What to do |
1) List each username that appears directly above a date and time in the reloading thread below, giving each name once.
2) According to BYJO4 in the reloading thread, what does cleaning brass protect from getting scratched?

Many people reload for years and never tumble brass. It's optional.... but a good option if you can swing it.

Be careful and thorough... don't reload when you're tired or distracted... and don't sweat it if you're not braking the land speed record.

It's meant to be fun ;)

tonytor58
January 17, 2013, 08:26 PM
Thanks vet, do you still clean the brass with waterand soap? One shop owner told me to buy media put in trash or plastic bag with the brass and then throw it in another bag then throw it in the dryer on air cycle. Dont know how safe that is though? Sounded weird to a beginner? Haha

BYJO4
January 17, 2013, 08:29 PM
I suggest you get a bullet puller as mistakes happen. I also think cleaning brass is important not simply to make brass pretty but protects the sizing die from becoming scratched due to dirty brass.

tonytor58
January 17, 2013, 08:32 PM
So a tumbler is an investment that should be made sooner than later.

Hondo 60
January 17, 2013, 09:56 PM
The reason for a tumbler is to clean the range grunge off the cases.
That can be done with soap & water.

Be careful and thorough... don't reload when you're tired or distracted... and don't sweat it if you're not braking the land speed record.

It's meant to be fun

+1000 -
I have 1st hand knowledge what a distraction can do to your equipment and or guns.
(lost a revolver to a kaboom from a dbl charge)

Please stay safe & welcome to the addict .. oh, I mean hobby
Ya, that's it - hobby! :eek: :D

gamestalker
January 17, 2013, 10:33 PM
In all honesty, the FCD isn't a all necessary and often causes reloaders more more grief than can be justified as necessary in most circumstances.

Data shown |
"O 1.842 -1.820 0.799", "H -1.908 0.577 0.180", "H -0.782 -0.737 1.986", "H -2.080 1.309 2.567", "H 1.978 1.419 0.649", "H 0.633 3.439 1.052", "H 0.264 2.209 -0.978", "H -1.089 1.851 -2.875", "H 1.265 2.083 -3.121", "H 2.503 -1.109 0.776", "H -0.510 -2.064 -1.151", "H 0.402 -0.792 -1.734", "H 1.249 -1.580 1.531", "H -2.390 -1.632 -0.341", "H -2.106 -3.139 -0.195", "H 0.993 -1.806 -0.537"], "saddle 3": ["Ge -1.131 0.544 1.605", "Si 0.826 1.919 1.515", "Ge 0.160 1.322 -2.150", "F 1.423 1.862 3.055", "O 0.509 -1.674 -1.396", "O -1.919 -2.447 -0.716", "O 1.965 -1.820 0.802", "H -2.050 1.086 2.721", "H -1.923 0.508 0.288", "H -0.729 -0.896 1.981", "H 1.933 1.410 0.678", "H 0.564 3.355 1.275", "H 0.131 2.319 -0.911", "H -1.188 1.810 -2.822", "H 1.174 2.140 -3.050", "H 2.643 -1.126 0.825", "H -0.419 -1.982 -1.146", "H 0.407 -0.571 -1.694", "H 1.388 -1.626 1.560", "H -2.443 -2.762 -1.470", "H -2.392 -1.663 -0.393", "H 1.069 -1.709 -0.557"], "the products' complex": ["Ge 1.034 -1.938 -0.264", "Si -0.944 -1.296 0.907", "Ge 1.575 1.726 2.392", "F -0.402 -1.112 2.478", "O -1.867 -1.596 -1.380", "O -1.136 0.543 -2.881", "O 0.419 1.981 -1.118", "H 1.412 -0.897 -1.337", "H 2.229 -2.077 0.704", "H 0.837 -3.294 -0.973", "H -1.483 0.051 0.635", "H -1.972 -2.342 1.087", "H 1.692 1.073 3.780", "H 2.459 2.986 2.343", "H 0.112 2.121 2.127", "H -1.655 -0.810 -1.949", "H 2.037 0.735 1.311", "H -2.834 -1.601 -1.307", "H -1.874 1.103 -3.168", "H -0.609 1.107 -2.263", "H -0.091 2.213 -0.325", "H 1.061 1.324 -0.799"], "saddle 4": ["Ge -1.139 0.825 1.381", "Si 0.710 1.675 0.127", "Ge -1.350 1.119 -2.373", "F 1.723 2.297 1.291", "O 0.373 -1.570 -1.728", "O 1.909 -1.138 2.207", "O 0.368 -2.481 0.518", "H -0.674 0.543 2.832", "H -2.256 1.886 1.447", "H -1.739 -0.472 0.815", "H 1.564 0.687 -0.560", "H 0.415 2.860 -0.708", "H -2.361 2.123 -1.677", "H -2.435 0.336 -3.237", "H -0.859 2.101 -3.520", "H 0.942 -1.965 1.160", "H -0.105 -0.665 -1.789", "H 1.292 -1.409 -2.006", "H 2.425 -1.736 2.771", "H 1.358 -0.629 2.825", "H -0.538 -2.421 0.866", "H 0.378 -1.966 -0.644"]}, "run_times": ["search by a learned potential (OrbMol-v2) plus a model of solvation, 3 runs (11 to 22 atoms): 15 to 990 s each on 16 vCPUs (AMD EPYC, Intel Xeon).", "convergence of saddles, with the descents to their ends, by B3LYP-D4 in C-PCM water, in PySCF, 5 runs (22 atoms): 380 to 1,001 s each on 8 vCPUs (AMD EPYC, Intel Xeon).", "relaxation of the lowest candidates by B3LYP-D4 in C-PCM water, in PySCF, 4 runs (22 atoms): 228 to 428 s each on 8 vCPUs (AMD EPYC, Intel Xeon).", "vibrations by B3LYP-D4 in C-PCM water, in PySCF, 8 runs (22 atoms): 367 to 603 s each on 16 vCPUs (AMD EPYC, Intel Xeon).", "relaxation of the lowest candidates by B3LYP-D4 in C-PCM water, in PySCF, 5 runs (2 to 11 atoms): 12 to 117 s each on 4 vCPUs (AMD EPYC).", "vibrations by B3LYP-D4 in C-PCM water, in PySCF, 5 runs (2 to 11 atoms): 7 to 201 s each on 4 vCPUs (AMD EPYC).", "search by a learned potential (OrbMol-v2) plus a model of solvation, 3 runs (2 to 8 atoms): 11 to 27 s each on 4 vCPUs (AMD EPYC).", "def2-TZVPD single points in PySCF, in four functionals in SMD water, and in ωB97M-V also in C-PCM and a vacuum, 13 runs (2 to 22 atoms): 11 to 573 s each on 4 vCPUs (AMD EPYC, Intel Xeon)."]}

Solved problems |
1) tonytor58, BYJO4, Hondo 60, gamestalker

2) The sizing die.